The authoritative compendium of facts, statistics, photographs, and analysis that defines baseball in its formative first decades
This comprehensive reference work covers the early years of major league baseball from the first game—May 4, 1871, a 2-0 victory for the Fort Wayne Kekiongas over the visiting Cleveland Forest City team—through the 1900 season. Baseball historian David Nemec presents complete team rosters and detailed player, manager, and umpire information, with a wealth of statistics to warm a fan’s heart.
Sidebars cover a variety of topics, from oddities—the team that had the best record but finished second—to analyses of why Cleveland didn’t win any pennants in the 1890s. Additional benefits include dozens of rare illustrations and narrative accounts of each year’s pennant race. Nemec also carefully charts the rule changes from year to year as the game developed by fits and starts to formulate the modern rules. The result is an essential work of reference and at the same time a treasury of baseball history.

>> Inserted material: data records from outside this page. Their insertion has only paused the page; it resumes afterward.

DFT results

Formula, Space group, System, measured, Functional, Remark, Result
RbLi2Bi, Fm-3m, -, -, TASK, -, mean electron effective mass 0.16 electron masses
Y5Co4Cu, P4/mmm, on the lattice of Sc5Co4Cu, -, WC, doubtful, density of states within about 0.2 eV of the Fermi level 0.572 states/eV per atom
Sr4Te2Br3Cl, Cm, -, -, rVV10, doubtful, hole mass (harmonic mean over directions) 0.713 m_e
Ta4RhCu, Cmmm, -, -, HSE03+SOC, -, volume 16.5 Å³ per atom
Ca2AuCuP2, "P-6m2, #187", -, -, PET-MAD-S 1.6 (machine-learned potential), -, lowest optical phonon at the zone centre (negative if imaginary) 75.55 cm⁻¹
Ga4AlN4As, "I-4m2, #119", external pressure of 20 GPa, -, DFT-LDA, -, density of states within about 0.2 eV of the Fermi level 0.078 states/eV per atom
Y2O3, R-3c, -, Y2O3 (C): formation enthalpy = -1905.3 kJ/mol (298 K), DFT-LDA, doubtful: it includes the strain energy of another functional's geometry, formation energy -3.91 eV per atom
WRe2S5Te, "P3m1, #156", -, -, r2SCAN+D3(BJ)+SOC, doubtful, net magnetic moment 0.10 μB per atom
zinc diarsenide, "Pna2_1, #33", keeping the ZnP2 lattice, -, DFT (PBEsol), -, lowest optical phonon at the zone centre (negative if imaginary) 29.68 cm⁻¹
Ru2GeZn, "P4/mmm, #123", -, -, DFT (PBEsol), -, elastic Debye temperature 422.6 K
ZrNbVN3, "P-3m1, #164", -, -, r2SCAN meta-GGA, -, density of states within about 0.4 eV of the Fermi level 0.373 states/eV per atom
wurtzite-stannite Cu2CdSiSe4, -, +2% uniaxial strain parallel to [010], -, HSE06 hybrid DFT, -, lowest optical phonon at the zone centre (negative if imaginary) 43.91 cm⁻¹
Pd2CuIn, "P4/mmm, #123", keeping the Ag2CuIn lattice, -, HSE06 hybrid DFT, -, density of states within about 0.2 eV of the Fermi level 0.260 states/eV per atom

This new edition adds much material unearthed since the first edition, fills gaps, and corrects errors, while presenting a number of new stories and fascinating details. David Nemec began the lifetime labor that helped produced this work in 1954 and admits it may never end, as there always will be some obscure player whose birth date has not yet been found. Until perfection is achieved, this work offers state-of-the-art accuracy and detail beyond that supplied by even modern baseball encyclopedias. As Casey Stengel, who was born during this era, was wont to say, “you could look it up.” Now you can.